PROMPT
Reproduce the opening lines of the records exactly, please, stopping after the line that contains "With PBEsol on".
------------
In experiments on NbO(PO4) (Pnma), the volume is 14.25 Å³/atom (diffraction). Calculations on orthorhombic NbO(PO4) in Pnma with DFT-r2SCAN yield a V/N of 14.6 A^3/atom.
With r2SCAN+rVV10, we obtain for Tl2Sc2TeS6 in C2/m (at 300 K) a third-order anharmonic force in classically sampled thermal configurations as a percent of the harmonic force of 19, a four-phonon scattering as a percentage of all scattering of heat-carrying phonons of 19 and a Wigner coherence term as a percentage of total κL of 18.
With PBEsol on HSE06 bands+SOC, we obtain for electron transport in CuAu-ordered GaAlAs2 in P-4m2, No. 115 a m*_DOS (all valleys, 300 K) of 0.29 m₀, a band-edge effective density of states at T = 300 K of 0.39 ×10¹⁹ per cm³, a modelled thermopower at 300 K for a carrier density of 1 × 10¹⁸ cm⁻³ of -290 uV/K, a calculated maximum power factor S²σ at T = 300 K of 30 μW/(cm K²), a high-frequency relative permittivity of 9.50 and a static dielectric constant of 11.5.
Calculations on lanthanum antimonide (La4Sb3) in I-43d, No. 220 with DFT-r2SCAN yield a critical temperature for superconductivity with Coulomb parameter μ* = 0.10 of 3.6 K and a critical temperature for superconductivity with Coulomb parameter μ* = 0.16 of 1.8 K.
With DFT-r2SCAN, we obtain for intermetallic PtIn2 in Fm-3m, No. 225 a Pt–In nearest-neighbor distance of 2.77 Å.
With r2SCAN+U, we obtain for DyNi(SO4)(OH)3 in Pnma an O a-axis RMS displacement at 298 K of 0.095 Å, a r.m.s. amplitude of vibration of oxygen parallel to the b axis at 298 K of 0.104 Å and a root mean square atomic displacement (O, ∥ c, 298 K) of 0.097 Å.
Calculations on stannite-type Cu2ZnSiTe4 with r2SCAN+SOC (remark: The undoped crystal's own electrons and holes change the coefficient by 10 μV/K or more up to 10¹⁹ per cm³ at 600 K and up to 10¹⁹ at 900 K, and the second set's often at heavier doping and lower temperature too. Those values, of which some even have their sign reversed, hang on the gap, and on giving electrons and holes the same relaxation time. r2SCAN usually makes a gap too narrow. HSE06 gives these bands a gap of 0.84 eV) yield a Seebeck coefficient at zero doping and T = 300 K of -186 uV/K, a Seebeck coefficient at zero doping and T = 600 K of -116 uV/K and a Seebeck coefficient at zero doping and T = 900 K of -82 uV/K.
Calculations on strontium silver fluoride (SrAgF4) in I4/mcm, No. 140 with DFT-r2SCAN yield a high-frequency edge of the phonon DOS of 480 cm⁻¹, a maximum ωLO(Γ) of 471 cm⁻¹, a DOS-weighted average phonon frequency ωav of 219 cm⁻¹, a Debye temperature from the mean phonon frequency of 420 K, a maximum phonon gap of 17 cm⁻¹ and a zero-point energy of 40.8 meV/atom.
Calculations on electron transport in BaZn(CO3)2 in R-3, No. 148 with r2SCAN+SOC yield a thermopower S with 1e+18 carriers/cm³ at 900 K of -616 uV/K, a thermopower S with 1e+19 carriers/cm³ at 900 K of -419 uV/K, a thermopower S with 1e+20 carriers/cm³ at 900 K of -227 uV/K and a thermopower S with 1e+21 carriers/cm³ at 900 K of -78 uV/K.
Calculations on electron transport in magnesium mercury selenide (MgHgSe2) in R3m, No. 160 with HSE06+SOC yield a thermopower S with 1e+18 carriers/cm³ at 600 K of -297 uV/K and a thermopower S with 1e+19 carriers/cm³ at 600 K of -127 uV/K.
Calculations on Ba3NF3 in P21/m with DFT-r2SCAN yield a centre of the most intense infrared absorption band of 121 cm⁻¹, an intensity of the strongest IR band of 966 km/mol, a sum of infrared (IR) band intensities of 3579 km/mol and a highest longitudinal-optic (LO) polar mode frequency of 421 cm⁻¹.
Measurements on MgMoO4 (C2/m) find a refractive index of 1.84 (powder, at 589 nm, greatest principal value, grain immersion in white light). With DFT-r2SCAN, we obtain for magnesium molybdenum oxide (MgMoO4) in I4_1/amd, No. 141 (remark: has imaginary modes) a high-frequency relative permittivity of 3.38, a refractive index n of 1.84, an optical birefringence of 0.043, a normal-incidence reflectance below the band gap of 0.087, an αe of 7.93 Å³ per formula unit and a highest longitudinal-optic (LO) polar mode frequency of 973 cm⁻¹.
------------
ANSWER SPACE
In experiments on NbO(PO4) (Pnma), the volume is 14.25 Å³/atom (diffraction). Calculations on orthorhombic NbO(PO4) in Pnma with DFT-r2SCAN yield a V/N of 14.6 A^3/atom.
With r2SCAN+rVV10, we obtain for Tl2Sc2TeS6 in C2/m (at 300 K) a third-order anharmonic force in classically sampled thermal configurations as a percent of the harmonic force of 19, a four-phonon scattering as a percentage of all scattering of heat-carrying phonons of 19 and a Wigner coherence term as a percentage of total κL of 18.
With PBEsol on HSE06 bands+SOC, we obtain for electron transport in CuAu-ordered GaAlAs2 in P-4m2, No. 115 a m*_DOS (all valleys, 300 K) of 0.29 m₀, a band-edge effective density of states at T = 300 K of 0.39 ×10¹⁹ per cm³, a modelled thermopower at 300 K for a carrier density of 1 × 10¹⁸ cm⁻³ of -290 uV/K, a calculated maximum power factor S²σ at T = 300 K of 30 μW/(cm K²), a high-frequency relative permittivity of 9.50 and a static dielectric constant of 11.5.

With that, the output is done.